— What you are asked to do —
Transcribe the listing below word for word.

— Data excerpt —
⟨
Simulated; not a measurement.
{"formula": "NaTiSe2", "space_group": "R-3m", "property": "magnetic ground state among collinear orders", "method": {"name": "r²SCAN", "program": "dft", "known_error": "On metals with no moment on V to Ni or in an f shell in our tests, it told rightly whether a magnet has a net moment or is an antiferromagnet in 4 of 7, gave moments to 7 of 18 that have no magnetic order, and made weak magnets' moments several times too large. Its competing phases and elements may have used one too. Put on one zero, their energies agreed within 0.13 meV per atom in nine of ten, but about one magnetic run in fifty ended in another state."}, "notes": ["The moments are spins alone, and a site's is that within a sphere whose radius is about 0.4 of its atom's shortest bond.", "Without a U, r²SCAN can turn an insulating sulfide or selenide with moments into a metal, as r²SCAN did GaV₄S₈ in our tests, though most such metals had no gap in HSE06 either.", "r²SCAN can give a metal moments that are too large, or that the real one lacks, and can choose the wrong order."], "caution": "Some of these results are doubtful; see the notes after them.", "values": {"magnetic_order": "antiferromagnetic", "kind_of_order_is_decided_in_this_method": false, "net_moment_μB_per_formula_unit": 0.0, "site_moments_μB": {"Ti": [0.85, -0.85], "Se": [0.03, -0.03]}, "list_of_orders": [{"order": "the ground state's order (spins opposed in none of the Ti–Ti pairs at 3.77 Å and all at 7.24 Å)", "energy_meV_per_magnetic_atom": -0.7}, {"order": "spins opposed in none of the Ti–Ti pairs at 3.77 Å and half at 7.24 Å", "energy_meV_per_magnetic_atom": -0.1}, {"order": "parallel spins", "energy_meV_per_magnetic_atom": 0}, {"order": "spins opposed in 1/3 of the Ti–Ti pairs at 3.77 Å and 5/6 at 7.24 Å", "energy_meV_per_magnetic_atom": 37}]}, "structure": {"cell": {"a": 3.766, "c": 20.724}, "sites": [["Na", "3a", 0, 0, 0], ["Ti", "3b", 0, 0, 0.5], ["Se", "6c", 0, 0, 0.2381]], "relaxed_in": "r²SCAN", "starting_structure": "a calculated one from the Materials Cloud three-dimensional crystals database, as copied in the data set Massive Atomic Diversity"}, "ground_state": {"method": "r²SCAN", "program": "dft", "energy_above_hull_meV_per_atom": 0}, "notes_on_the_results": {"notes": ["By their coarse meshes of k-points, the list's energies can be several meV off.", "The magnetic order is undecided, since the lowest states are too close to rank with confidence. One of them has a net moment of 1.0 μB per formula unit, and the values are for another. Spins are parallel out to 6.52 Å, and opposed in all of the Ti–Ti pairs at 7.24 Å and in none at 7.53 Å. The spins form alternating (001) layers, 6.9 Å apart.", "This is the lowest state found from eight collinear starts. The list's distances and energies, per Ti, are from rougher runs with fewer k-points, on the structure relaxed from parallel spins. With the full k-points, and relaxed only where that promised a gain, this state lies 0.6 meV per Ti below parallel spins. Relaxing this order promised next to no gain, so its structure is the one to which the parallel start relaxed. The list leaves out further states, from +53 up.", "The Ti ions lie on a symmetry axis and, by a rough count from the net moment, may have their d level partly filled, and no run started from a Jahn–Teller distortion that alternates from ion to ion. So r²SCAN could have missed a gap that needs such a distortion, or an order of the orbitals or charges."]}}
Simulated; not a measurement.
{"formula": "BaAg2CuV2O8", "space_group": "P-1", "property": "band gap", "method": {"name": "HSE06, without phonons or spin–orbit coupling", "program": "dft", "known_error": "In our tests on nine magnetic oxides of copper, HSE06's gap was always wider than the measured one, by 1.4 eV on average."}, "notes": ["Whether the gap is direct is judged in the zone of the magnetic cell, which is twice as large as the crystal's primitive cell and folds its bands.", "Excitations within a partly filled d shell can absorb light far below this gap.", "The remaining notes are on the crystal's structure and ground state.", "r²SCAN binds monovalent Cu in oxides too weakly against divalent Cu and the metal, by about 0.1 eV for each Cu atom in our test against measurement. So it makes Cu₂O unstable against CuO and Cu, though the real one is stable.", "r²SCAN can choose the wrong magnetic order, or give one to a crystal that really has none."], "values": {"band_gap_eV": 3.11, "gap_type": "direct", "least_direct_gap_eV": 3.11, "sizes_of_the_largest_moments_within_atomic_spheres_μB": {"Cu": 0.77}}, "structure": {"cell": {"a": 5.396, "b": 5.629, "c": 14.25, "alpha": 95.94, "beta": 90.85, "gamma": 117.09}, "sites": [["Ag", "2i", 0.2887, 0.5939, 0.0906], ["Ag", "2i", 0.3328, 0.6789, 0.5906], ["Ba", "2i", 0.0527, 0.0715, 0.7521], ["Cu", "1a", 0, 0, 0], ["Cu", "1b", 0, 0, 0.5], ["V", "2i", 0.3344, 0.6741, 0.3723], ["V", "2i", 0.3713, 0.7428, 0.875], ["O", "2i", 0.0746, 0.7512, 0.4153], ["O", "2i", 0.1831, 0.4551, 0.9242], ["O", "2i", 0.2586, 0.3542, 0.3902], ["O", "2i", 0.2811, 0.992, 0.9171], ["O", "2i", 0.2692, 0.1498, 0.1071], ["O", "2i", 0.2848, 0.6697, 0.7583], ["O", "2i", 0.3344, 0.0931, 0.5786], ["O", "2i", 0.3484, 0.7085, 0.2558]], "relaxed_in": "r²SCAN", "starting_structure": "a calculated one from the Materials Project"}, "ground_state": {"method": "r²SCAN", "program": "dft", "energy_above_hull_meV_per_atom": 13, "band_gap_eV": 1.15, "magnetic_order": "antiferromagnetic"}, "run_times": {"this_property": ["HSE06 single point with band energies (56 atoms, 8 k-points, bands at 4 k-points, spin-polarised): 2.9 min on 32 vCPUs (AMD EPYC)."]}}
⟩
— Answer for this exercise —
Simulated; not a measurement.
{"formula": "NaTiSe2", "space_group": "R-3m", "property": "magnetic ground state among collinear orders", "method": {"name": "r²SCAN", "program": "dft", "known_error": "On metals with no moment on V to Ni or in an f shell in our tests, it told rightly whether a magnet has a net moment or is an antiferromagnet in 4 of 7, gave moments to 7 of 18 that have no magnetic order, and made weak magnets' moments several times too large. Its competing phases and elements may have used one too. Put on one zero, their energies agreed within 0.13 meV per atom in nine of ten, but about one magnetic run in fifty ended in another state."}, "notes": ["The moments are spins alone, and a site's is that within a sphere whose radius is about 0.4 of its atom's shortest bond.", "Without a U, r²SCAN can turn an insulating sulfide or selenide with moments into a metal, as r²SCAN did GaV₄S₈ in our tests, though most such metals had no gap in HSE06 either.", "r²SCAN can give a metal moments that are too large, or that the real one lacks, and can choose the wrong order."], "caution": "Some of these results are doubtful; see the notes after them.", "values": {"magnetic_order": "antiferromagnetic", "kind_of_order_is_decided_in_this_method": false, "net_moment_μB_per_formula_unit": 0.0, "site_moments_μB": {"Ti": [0.85, -0.85], "Se": [0.03, -0.03]}, "list_of_orders": [{"order": "the ground state's order (spins opposed in none of the Ti–Ti pairs at 3.77 Å and all at 7.24 Å)", "energy_meV_per_magnetic_atom": -0.7}, {"order": "spins opposed in none of the Ti–Ti pairs at 3.77 Å and half at 7.24 Å", "energy_meV_per_magnetic_atom": -0.1}, {"order": "parallel spins", "energy_meV_per_magnetic_atom": 0}, {"order": "spins opposed in 1/3 of the Ti–Ti pairs at 3.77 Å and 5/6 at 7.24 Å", "energy_meV_per_magnetic_atom": 37}]}, "structure": {"cell": {"a": 3.766, "c": 20.724}, "sites": [["Na", "3a", 0, 0, 0], ["Ti", "3b", 0, 0, 0.5], ["Se", "6c", 0, 0, 0.2381]], "relaxed_in": "r²SCAN", "starting_structure": "a calculated one from the Materials Cloud three-dimensional crystals database, as copied in the data set Massive Atomic Diversity"}, "ground_state": {"method": "r²SCAN", "program": "dft", "energy_above_hull_meV_per_atom": 0}, "notes_on_the_results": {"notes": ["By their coarse meshes of k-points, the list's energies can be several meV off.", "The magnetic order is undecided, since the lowest states are too close to rank with confidence. One of them has a net moment of 1.0 μB per formula unit, and the values are for another. Spins are parallel out to 6.52 Å, and opposed in all of the Ti–Ti pairs at 7.24 Å and in none at 7.53 Å. The spins form alternating (001) layers, 6.9 Å apart.", "This is the lowest state found from eight collinear starts. The list's distances and energies, per Ti, are from rougher runs with fewer k-points, on the structure relaxed from parallel spins. With the full k-points, and relaxed only where that promised a gain, this state lies 0.6 meV per Ti below parallel spins. Relaxing this order promised next to no gain, so its structure is the one to which the parallel start relaxed. The list leaves out further states, from +53 up.", "The Ti ions lie on a symmetry axis and, by a rough count from the net moment, may have their d level partly filled, and no run started from a Jahn–Teller distortion that alternates from ion to ion. So r²SCAN could have missed a gap that needs such a distortion, or an order of the orbitals or charges."]}}
Simulated; not a measurement.
{"formula": "BaAg2CuV2O8", "space_group": "P-1", "property": "band gap", "method": {"name": "HSE06, without phonons or spin–orbit coupling", "program": "dft", "known_error": "In our tests on nine magnetic oxides of copper, HSE06's gap was always wider than the measured one, by 1.4 eV on average."}, "notes": ["Whether the gap is direct is judged in the zone of the magnetic cell, which is twice as large as the crystal's primitive cell and folds its bands.", "Excitations within a partly filled d shell can absorb light far below this gap.", "The remaining notes are on the crystal's structure and ground state.", "r²SCAN binds monovalent Cu in oxides too weakly against divalent Cu and the metal, by about 0.1 eV for each Cu atom in our test against measurement. So it makes Cu₂O unstable against CuO and Cu, though the real one is stable.", "r²SCAN can choose the wrong magnetic order, or give one to a crystal that really has none."], "values": {"band_gap_eV": 3.11, "gap_type": "direct", "least_direct_gap_eV": 3.11, "sizes_of_the_largest_moments_within_atomic_spheres_μB": {"Cu": 0.77}}, "structure": {"cell": {"a": 5.396, "b": 5.629, "c": 14.25, "alpha": 95.94, "beta": 90.85, "gamma": 117.09}, "sites": [["Ag", "2i", 0.2887, 0.5939, 0.0906], ["Ag", "2i", 0.3328, 0.6789, 0.5906], ["Ba", "2i", 0.0527, 0.0715, 0.7521], ["Cu", "1a", 0, 0, 0], ["Cu", "1b", 0, 0, 0.5], ["V", "2i", 0.3344, 0.6741, 0.3723], ["V", "2i", 0.3713, 0.7428, 0.875], ["O", "2i", 0.0746, 0.7512, 0.4153], ["O", "2i", 0.1831, 0.4551, 0.9242], ["O", "2i", 0.2586, 0.3542, 0.3902], ["O", "2i", 0.2811, 0.992, 0.9171], ["O", "2i", 0.2692, 0.1498, 0.1071], ["O", "2i", 0.2848, 0.6697, 0.7583], ["O", "2i", 0.3344, 0.0931, 0.5786], ["O", "2i", 0.3484, 0.7085, 0.2558]], "relaxed_in": "r²SCAN", "starting_structure": "a calculated one from the Materials Project"}, "ground_state": {"method": "r²SCAN", "program": "dft", "energy_above_hull_meV_per_atom": 13, "band_gap_eV": 1.15, "magnetic_order": "antiferromagnetic"}, "run_times": {"this_property": ["HSE06 single point with band energies (56 atoms, 8 k-points, bands at 4 k-points, spin-polarised): 2.9 min on 32 vCPUs (AMD EPYC)."]}}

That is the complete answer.